Let \(\mathbf{P}\) be a matrix of arbitrary size that is composed of four sub-matrices: \[
\mathbf{P} = \left[\begin{array}{cc} \mathbf{A} & \mathbf{B} \\ \mathbf{C} & \mathbf{D}\end{array}\right],
\] where \(\mathbf{A}\) and \(\mathbf{D}\) are \(a \times a\) and \(d \times d\) matrices, both of which are invertible, and where \(\mathbf{B}\) and \(\mathbf{C}\) are of conformable dimension.^{1} Let \(\mathbf{X} = \left(\mathbf{D} - \mathbf{C}\mathbf{A}^{-1} \mathbf{B}\right)^{-1}\), a \(d \times d\) matrix. Then \[
\mathbf{P}^{-1} = \left[\begin{array}{cc} \mathbf{A}^{-1} + \mathbf{A}^{-1} \mathbf{B} \mathbf{X} \mathbf{C} \mathbf{A}^{-1} & - \mathbf{A}^{-1} \mathbf{B} \mathbf{X} \\ - \mathbf{X} \mathbf{C} \mathbf{A}^{-1} & \mathbf{X}\end{array}\right].
\] This representation is particularly helpful if \(d < a\), because in this case \(\mathbf{X}\) is of lower dimension and so simpler (in a sense) than \(\mathbf{A}^{-1}\).

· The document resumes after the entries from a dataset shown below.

Rough figures, taken from calculations and perturbed at random

1. beta-silicon nitride [P6<sub>3</sub>/m], nearest-neighbor Al<sub>Si</sub>–O<sub>i</sub> pair: approximate hybrid DFT (HSE06) transition level above valence band (0/-1) 0.56 eV
2. beta-Ga2O3 [C2/m], Ca on Ga's site next to interstitial Ga: approximate hybrid DFT (HSE06) binding energy (positive if they attract) (Ca_Ga(-1) + Ga_i(+3) → Ca_Ga–Ga_i(+2)) 1.83 eV
3. diamond cubic silicon [Fd-3m], nearest-neighbor Se<sub>Si</sub>–V<sub>Si</sub> pair: approximate hybrid DFT (HSE06) binding energy (positive if they attract) (Fermi level at the valence band's top) 1.66 eV
4. sapphire (alumina), nearest-neighbor Si<sub>Al</sub>–H<sub>i</sub> pair: approximate hybrid DFT (HSE06) (remark: Si_Al–H_i(-2) has rearranged away from the named sites) binding energy (positive if they attract) (Si_Al(-1) + H_i(-1) → Si_Al–H_i(-2)) 1.68 eV
5. wurtzite ZnO [P63mc], Cu on Zn's site next to S on O's site: approximate hybrid DFT (HSE06) (remark: Cu_Zn–S_O(+4) may not be converged; Cu_Zn–S_O can rearrange into a lower defect) transition level above valence band (+4/+2) 0.4 eV
6. HfZrO4 [Pc], C on O's site next to Si on Hf's site, an ordered alloy: approximate hybrid DFT (HSE06) binding energy (positive if they attract) (C_O(-2) + Si_Hf(0) → C_O–Si_Hf(-2)) 0.72 eV
7. Co [P63/mmc], Pt migration by the vacancy mechanism, hcp, on Co's site, paired with a vacancy of Co: approximate DFT (r2SCAN) migration barrier (in all three dimensions) 0.79 eV
8. monoclinic hafnium oxide, nearest-neighbor Nb<sub>Hf</sub>–N<sub>i</sub> pair: approximate hybrid DFT (HSE06) (remark: Nb_Hf–N_i can rearrange into a lower defect; N_i can rearrange into a lower defect) binding energy (positive if they attract) (Nb_Hf(+1) + N_i(+2) → Nb_Hf–N_i(+3)) -0.17 eV
9. rutile tin dioxide, nearest-neighbor Ta<sub>Sn</sub>–V<sub>Sn</sub> pair: approximate hybrid DFT (HSE06) (remark: the host may rearrange around Ta_Sn–v_Sn(0); Ta_Sn–v_Sn can rearrange into a lower defect; the host may rearrange around v_Sn(-1); v_Sn can rearrange into a lower defect) binding energy (positive if they attract) (Ta_Sn(+1) + v_Sn(-1) → Ta_Sn–v_Sn(0)) 1.58 eV
10. wurtzite gallium nitride [P6<sub>3</sub>mc], nearest-neighbor Ca<sub>Ga</sub>–Cd<sub>Ga</sub> pair: approximate hybrid DFT (HSE06) binding energy (positive if they attract) (Fermi level at the valence band's top) 0.43 eV
11. alpha-quartz SiO2 [P3221], N on O's site next to Sn on Si's site: approximate hybrid DFT (HSE06) (remark: the host may rearrange around N_O–Sn_Si(+3); N_O–Sn_Si(+3) may not be converged; the host may rearrange around N_O–Sn_Si(+2)) transition level above valence band (+3/+2) 0.23 eV
12. IGZO [P2/m], nearest-neighbor Al<sub>Ga</sub>–V<sub>O</sub> pair, ordered alloy: approximate hybrid DFT (HSE06) binding energy (positive if they attract) (Al_Ga(0) + v_O(0) → Al_Ga–v_O(0)) -0.02 eV
13. AlAs [F-43m], P migration by the interstitial mechanism, zinc-blende, charge +1: approximate DFT (r2SCAN) migration barrier (in all three dimensions) 0.95 eV
14. 2H-WS2 [P63/mmc], N on S's site next to Ta on W's site: approximate hybrid DFT (HSE06) binding energy (positive if they attract) (between neutral defects) 0.21 eV
15. CuAu-I ordered InGaAs2 [P-4m2], S on As's site next to Si on In's site, an ordered alloy: approximate hybrid DFT (HSE06) binding energy (positive if they attract) (S_As(+1) + Si_In(+1) → S_As–Si_In(+2)) -0.73 eV
16. 4H-silicon carbide [P6<sub>3</sub>mc], substitutional vanadium on the silicon site: approximate hybrid DFT (HSE06) transition level above valence band (0/-1) 2.09 eV
17. wurtzite aluminum nitride [P6<sub>3</sub>mc], nearest-neighbor Li<sub>Al</sub>–Ti<sub>Al</sub> pair: approximate hybrid DFT (HSE06) binding energy (positive if they attract) (Li_Al(-2) + Ti_Al(0) → Li_Al–Ti_Al(-2)) 0.12 eV
18. monoclinic ZrO2 [P21/c], Y on Zr's site next to interstitial H: approximate hybrid DFT (HSE06) binding energy (positive if they attract) (Y_Zr(0) + H_i(+1) → Y_Zr–H_i(+1)) -0.01 eV
19. zinc-blende indium phosphide, gallium–vacancy pair moving on the indium sublattice, charge state -3: approximate hybrid DFT (HSE06) migration barrier (in all three dimensions) 2.09 eV
20. zinc-blende ZnSe [F-43m], nearest-neighbor H<sub>i</sub>–H<sub>i</sub> pair: approximate hybrid DFT (HSE06) transition level above valence band (+2/0) 0.24 eV
21. wurtzite beryllium oxide, Cu<sub>i</sub> migration, charge state 0, unpaired electrons: 1: approximate DFT (r2SCAN) migration barrier (within the (0 0 1) plane) 0.36 eV
22. rutile germanium dioxide, nearest-neighbor N<sub>O</sub>–V<sub>O</sub> pair: approximate hybrid DFT (HSE06) binding energy (positive if they attract) (Fermi level at mid-gap) 0.96 eV
23. zinc-blende Si<sub>0.5</sub>Ge<sub>0.5</sub>, nearest-neighbor Ga<sub>Si</sub>–Sn<sub>Ge</sub> pair, ordered alloy: approximate hybrid DFT (HSE06) (remark: Sn_Ge(0) can rearrange into a lower defect) binding energy (positive if they attract) (between neutral defects) -0.39 eV
24. bixbyite indium oxide, nearest-neighbor Ga<sub>In</sub>–N<sub>O</sub> pair: approximate hybrid DFT (HSE06) transition level below conduction band (0/-1) 0.36 eV
25. MgO [Fm-3m], Li on Mg's site next to a vacancy of Mg: approximate hybrid DFT (HSE06) binding energy (positive if they attract) (Li_Mg(-1) + v_Mg(-2) → Li_Mg–v_Mg(-3)) -1.07 eV
26. hexagonal La2O3 [P-3m1], F on O's site next to Si on La's site: approximate hybrid DFT (HSE06) binding energy (positive if they attract) (Fermi level at mid-gap) 0.28 eV
27. HfSiO4 [I41/amd], Ti on Hf's site next to a vacancy of Hf: approximate hybrid DFT (HSE06) binding energy (positive if they attract) (Ti_Hf(0) + v_Hf(0) → Ti_Hf–v_Hf(0)) 0.39 eV
28. h-boron nitride [P6<sub>3</sub>/mmc], nearest-neighbor N<sub>B</sub>–O<sub>N</sub> pair: approximate hybrid DFT (HSE06) (remark: some electrons of N_B–O_N(-2) may be the host's own; the host may rearrange around N_B(-1)) binding energy (positive if they attract) (N_B(-1) + O_N(-1) → N_B–O_N(-2)) 5.16 eV
29. cubic calcium fluoride, nearest-neighbor Na<sub>Ca</sub>–Na<sub>Ca</sub> pair: approximate hybrid DFT (HSE06) binding energy (positive if they attract) (Na_Ca(-1) + Na_Ca(0) → Na_Ca–Na_Ca(-1)) 0.32 eV
30. cubic yttrium oxide [Ia-3], nearest-neighbor Hf<sub>Y</sub>–V<sub>Y</sub> pair: approximate hybrid DFT (HSE06) binding energy (positive if they attract) (Hf_Y(+1) + v_Y(-3) → Hf_Y–v_Y(-2)) 0.95 eV
31. cuprite cuprous oxide, N<sub>i</sub> migration, charge state -1: approximate DFT (r2SCAN) (remark: At the lowest form the closed shell isn't the lowest electronic state; In HSE06 the form with 2 unpaired electrons is 0.26 eV lower, and its own barrier is 1.32 eV) migration barrier (in all three dimensions) 1.22 eV
32. bixbyite scandium oxide, Zn<sub>i</sub> migration, charge state +2: approximate hybrid DFT (HSE06) migration barrier (in all three dimensions) 0.46 eV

Another equivalency is more helpful when \(d > a\). Here, take \(\mathbf{W} = \left(\mathbf{A} - \mathbf{B}\mathbf{D}^{-1} \mathbf{C}\right)^{-1}\), an \(a \times a\) matrix (and so of lower dimension than \(\mathbf{D}\)). Then \[ \mathbf{P}^{-1} = \left[\begin{array}{cc} \mathbf{W} & - \mathbf{W} \mathbf{B} \mathbf{D}^{-1} \\ - \mathbf{D}^{-1} \mathbf{C} \mathbf{W} & \mathbf{D}^{-1} + \mathbf{D}^{-1} \mathbf{C} \mathbf{W} \mathbf{B} \mathbf{D}^{-1}\end{array}\right]. \] Of course, this is just two ways of writing the same thing. You can see this by applying everyone’s favorite matrix identity to find that \(\mathbf{W} = \mathbf{A}^{-1} + \mathbf{A}^{-1} \mathbf{B} \mathbf{X} \mathbf{C} \mathbf{A}^{-1}\) and \(\mathbf{X} = \mathbf{D}^{-1} + \mathbf{D}^{-1} \mathbf{C} \mathbf{W} \mathbf{B} \mathbf{D}^{-1}\). It is an interesting little algebraic exercise to show that \(\mathbf{W} \mathbf{B} \mathbf{D}^{-1} = \mathbf{A}^{-1} \mathbf{B} \mathbf{X}\) and that \(\mathbf{D}^{-1} \mathbf{C} \mathbf{W} = \mathbf{X} \mathbf{C} \mathbf{A}^{-1}\).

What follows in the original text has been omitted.